**Document passage:**
<<<<

Our final student-led walk took place this week, with a tour of Potsdamer Platz and its surroundings by Natalie and Ryna.
We started out at the former site of Hitler’s bunker – now hidden under a parking lot and GDR-era apartment buildings.
Our next stop was a huge construction site on Leipziger Platz, just half a block from Postdamer Platz. This plot was once home to Wertheim’s department store, headed by the pioneering and gifted businessman Georg Wertheim. Because he was Jewish, however, he was forced to leave the country in 1937, leaving his wife Ursula in charge of the company, which eventually folded and was re-established under different ownership after the war.
Now a new shopping center is being constructed on the site. Though it’s not owned by the Wertheim family, the idea is to refer to the strong commercial history of the area.
Also on Leipziger Platz, we viewed the brick strip that marks where the Berlin Wall once ran. It’s amazing to think that this whole area was a divided, empty wasteland just twenty years ago!
Potsdamer Platz is also strongly associated with certain technological breakthroughs – it became home to one of Europe’s very first traffic lights in 1924, and it is now also a center of the film industry in Berlin. The Sony Center (right) embodies this with its hi-tech roof design.
Moving from a booming commercial center in the twenties to bombed-out no-man’s-land during the mid-twentieth century, then back to thriving retail hub today, Potsdamer Platz is emblematic of the many recent and violent transformations of Berlin. It’s a fitting end to our student tours!
This Tuesday we took a day trip to the town of Wittenberg, about an hour away by train.

>>>>

List every individual person mentioned by name in the text about the Potsdamer Platz tour.

**Provided information:**
<<<<

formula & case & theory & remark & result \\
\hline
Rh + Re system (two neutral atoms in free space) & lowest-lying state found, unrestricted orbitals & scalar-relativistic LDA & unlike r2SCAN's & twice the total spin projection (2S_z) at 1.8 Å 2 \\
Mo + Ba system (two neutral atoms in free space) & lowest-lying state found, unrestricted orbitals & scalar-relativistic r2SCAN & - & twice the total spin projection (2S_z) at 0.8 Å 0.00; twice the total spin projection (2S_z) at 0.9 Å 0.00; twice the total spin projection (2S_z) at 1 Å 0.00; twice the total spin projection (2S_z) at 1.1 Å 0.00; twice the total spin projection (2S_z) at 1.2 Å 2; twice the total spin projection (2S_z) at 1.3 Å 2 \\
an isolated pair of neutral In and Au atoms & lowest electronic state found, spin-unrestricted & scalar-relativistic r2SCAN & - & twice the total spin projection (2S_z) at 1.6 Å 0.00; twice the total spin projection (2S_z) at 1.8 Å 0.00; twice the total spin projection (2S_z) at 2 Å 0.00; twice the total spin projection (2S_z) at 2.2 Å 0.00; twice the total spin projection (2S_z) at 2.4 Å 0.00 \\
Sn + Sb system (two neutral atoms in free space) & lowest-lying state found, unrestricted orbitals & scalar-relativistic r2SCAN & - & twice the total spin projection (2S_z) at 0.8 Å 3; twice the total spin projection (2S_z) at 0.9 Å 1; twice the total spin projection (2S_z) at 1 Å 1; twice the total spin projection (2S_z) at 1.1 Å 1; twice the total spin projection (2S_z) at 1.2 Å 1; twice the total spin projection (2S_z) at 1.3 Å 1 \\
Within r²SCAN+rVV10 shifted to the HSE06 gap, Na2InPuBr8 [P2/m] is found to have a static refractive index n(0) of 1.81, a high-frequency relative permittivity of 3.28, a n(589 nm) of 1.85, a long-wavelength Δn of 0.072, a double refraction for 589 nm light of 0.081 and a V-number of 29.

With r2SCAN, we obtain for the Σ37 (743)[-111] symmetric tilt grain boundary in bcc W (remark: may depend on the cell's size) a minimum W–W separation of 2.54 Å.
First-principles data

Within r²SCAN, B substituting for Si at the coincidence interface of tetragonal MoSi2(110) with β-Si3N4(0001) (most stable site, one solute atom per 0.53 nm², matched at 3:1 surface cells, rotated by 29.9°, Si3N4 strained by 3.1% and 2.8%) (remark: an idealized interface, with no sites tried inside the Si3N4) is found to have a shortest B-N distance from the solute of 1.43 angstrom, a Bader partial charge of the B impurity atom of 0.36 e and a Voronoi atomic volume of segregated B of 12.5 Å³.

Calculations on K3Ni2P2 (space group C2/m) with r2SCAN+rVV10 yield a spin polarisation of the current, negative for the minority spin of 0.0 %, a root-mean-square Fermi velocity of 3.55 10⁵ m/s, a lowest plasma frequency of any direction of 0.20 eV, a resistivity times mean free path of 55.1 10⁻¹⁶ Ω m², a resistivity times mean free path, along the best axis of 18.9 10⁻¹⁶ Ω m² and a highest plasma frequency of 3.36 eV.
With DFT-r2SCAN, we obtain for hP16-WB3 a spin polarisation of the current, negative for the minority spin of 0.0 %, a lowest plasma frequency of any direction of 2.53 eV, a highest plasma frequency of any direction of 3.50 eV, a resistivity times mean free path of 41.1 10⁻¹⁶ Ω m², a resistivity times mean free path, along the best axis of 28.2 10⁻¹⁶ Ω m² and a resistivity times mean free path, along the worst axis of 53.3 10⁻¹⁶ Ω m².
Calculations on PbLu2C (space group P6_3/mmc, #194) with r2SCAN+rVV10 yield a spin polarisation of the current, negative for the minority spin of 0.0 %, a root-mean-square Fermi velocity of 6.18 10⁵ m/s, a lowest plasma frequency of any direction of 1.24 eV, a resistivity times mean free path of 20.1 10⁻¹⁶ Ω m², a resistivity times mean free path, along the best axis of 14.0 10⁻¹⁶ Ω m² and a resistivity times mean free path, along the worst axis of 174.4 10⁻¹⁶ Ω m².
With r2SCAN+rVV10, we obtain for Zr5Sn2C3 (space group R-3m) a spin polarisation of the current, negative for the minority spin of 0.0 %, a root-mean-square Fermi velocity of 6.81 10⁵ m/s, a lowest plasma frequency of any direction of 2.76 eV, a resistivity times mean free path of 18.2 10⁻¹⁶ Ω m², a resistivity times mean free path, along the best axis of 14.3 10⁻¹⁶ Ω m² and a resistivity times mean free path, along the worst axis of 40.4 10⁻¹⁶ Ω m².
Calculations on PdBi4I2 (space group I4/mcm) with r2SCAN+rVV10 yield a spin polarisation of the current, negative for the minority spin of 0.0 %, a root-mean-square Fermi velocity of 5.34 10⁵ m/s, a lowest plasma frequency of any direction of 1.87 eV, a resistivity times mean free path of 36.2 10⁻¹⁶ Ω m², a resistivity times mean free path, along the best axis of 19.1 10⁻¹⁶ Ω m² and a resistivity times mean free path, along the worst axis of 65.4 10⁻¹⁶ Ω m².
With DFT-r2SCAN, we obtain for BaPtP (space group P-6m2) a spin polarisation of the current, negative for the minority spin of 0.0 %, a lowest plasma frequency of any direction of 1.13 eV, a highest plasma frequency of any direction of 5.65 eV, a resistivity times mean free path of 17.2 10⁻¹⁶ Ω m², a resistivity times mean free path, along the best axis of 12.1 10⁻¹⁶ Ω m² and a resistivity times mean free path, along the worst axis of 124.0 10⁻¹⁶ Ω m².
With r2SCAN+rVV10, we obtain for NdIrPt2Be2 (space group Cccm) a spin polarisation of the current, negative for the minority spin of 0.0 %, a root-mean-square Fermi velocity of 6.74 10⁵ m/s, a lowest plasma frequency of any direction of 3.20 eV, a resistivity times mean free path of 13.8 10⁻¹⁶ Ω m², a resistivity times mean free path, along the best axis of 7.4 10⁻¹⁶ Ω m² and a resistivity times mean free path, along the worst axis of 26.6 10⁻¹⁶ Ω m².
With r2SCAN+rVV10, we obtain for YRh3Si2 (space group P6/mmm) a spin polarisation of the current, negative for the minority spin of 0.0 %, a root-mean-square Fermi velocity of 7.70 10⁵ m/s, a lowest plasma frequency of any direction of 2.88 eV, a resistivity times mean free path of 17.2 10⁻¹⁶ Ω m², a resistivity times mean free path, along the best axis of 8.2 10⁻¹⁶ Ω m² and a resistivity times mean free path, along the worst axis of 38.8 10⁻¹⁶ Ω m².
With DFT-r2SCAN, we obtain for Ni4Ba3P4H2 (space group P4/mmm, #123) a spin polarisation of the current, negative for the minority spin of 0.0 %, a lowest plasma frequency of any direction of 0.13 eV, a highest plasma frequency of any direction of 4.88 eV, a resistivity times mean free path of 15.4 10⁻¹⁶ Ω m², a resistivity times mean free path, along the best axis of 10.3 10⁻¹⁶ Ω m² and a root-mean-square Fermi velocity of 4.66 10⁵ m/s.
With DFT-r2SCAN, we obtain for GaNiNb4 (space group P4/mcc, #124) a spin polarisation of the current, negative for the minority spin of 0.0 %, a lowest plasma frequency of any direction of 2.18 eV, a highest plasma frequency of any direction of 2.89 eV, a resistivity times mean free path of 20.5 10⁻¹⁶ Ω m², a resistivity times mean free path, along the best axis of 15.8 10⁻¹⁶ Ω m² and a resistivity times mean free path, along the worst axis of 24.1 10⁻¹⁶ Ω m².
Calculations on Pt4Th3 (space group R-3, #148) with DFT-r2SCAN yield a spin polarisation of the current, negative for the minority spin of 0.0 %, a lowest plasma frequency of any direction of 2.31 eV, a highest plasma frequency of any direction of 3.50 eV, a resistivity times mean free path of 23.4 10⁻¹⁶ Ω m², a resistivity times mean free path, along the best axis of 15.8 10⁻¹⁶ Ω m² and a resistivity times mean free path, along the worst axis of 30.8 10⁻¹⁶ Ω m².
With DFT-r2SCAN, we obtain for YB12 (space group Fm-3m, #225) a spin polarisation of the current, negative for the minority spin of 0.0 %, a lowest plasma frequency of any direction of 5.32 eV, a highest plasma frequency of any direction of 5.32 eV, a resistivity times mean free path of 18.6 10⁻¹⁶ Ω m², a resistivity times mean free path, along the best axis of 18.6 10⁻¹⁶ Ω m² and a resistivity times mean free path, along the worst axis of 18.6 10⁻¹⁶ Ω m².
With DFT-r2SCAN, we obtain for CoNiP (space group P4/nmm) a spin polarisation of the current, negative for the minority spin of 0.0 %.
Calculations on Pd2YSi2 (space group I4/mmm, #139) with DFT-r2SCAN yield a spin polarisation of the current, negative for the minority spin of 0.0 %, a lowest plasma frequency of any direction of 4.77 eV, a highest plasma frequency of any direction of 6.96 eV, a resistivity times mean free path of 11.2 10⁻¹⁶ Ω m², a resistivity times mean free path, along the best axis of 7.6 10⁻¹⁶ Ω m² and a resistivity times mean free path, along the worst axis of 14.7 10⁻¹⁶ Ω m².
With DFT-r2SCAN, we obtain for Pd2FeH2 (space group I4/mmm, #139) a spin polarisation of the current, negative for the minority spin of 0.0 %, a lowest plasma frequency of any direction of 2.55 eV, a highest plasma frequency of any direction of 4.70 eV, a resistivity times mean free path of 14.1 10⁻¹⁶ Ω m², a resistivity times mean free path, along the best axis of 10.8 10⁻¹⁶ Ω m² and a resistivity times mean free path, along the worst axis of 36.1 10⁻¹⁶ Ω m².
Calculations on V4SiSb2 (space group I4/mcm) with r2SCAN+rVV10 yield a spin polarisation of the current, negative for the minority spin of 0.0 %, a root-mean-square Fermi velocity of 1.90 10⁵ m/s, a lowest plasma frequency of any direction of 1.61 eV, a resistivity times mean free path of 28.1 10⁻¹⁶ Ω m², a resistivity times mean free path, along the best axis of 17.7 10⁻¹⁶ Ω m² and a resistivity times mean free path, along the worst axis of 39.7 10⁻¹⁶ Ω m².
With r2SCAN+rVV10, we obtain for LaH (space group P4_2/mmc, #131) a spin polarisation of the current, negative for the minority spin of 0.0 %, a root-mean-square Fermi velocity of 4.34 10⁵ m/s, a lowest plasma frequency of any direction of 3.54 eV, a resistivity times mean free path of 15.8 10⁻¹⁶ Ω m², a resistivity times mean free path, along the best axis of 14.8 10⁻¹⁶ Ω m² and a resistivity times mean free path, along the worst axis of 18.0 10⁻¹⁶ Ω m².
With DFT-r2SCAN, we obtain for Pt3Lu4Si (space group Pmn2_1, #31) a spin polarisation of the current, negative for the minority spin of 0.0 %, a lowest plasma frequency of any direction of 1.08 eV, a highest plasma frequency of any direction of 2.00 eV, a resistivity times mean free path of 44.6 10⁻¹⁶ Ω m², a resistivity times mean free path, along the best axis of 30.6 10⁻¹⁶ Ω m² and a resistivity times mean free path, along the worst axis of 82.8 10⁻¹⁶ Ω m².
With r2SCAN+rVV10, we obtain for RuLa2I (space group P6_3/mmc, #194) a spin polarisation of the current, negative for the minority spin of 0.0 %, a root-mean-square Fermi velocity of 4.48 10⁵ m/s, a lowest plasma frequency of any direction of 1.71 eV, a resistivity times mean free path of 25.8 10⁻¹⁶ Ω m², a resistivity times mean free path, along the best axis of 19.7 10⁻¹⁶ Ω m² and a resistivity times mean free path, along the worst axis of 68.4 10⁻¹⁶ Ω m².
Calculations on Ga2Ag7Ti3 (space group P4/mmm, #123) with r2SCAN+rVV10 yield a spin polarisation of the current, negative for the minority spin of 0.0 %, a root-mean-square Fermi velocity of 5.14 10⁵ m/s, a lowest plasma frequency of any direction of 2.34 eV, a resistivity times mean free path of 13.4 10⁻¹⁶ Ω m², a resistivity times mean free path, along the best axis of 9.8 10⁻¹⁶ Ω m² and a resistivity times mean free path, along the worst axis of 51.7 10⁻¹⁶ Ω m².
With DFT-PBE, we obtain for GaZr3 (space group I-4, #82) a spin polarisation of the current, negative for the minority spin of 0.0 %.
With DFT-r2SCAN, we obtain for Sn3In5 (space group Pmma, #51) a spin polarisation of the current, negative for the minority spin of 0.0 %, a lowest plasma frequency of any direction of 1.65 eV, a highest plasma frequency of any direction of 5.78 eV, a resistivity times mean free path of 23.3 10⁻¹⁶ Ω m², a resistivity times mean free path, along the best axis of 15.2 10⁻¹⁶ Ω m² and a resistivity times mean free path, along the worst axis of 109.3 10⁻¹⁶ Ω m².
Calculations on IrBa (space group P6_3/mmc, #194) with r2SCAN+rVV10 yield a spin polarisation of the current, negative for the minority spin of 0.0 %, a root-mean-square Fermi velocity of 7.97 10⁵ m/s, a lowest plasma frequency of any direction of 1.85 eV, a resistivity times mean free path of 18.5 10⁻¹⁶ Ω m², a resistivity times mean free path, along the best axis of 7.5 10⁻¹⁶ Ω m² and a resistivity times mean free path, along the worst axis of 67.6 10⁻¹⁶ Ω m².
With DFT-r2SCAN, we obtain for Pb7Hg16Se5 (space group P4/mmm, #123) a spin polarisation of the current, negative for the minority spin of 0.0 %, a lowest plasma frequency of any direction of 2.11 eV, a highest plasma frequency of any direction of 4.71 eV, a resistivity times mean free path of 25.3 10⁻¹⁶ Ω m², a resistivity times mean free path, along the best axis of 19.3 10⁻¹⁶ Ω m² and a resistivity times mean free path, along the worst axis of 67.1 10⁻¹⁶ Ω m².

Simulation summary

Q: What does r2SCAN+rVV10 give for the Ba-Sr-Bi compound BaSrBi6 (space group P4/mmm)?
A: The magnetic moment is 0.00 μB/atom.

>>>>

**Solved problem:** The individuals mentioned by name are Natalie, Ryna, Hitler, Georg Wertheim and Ursula.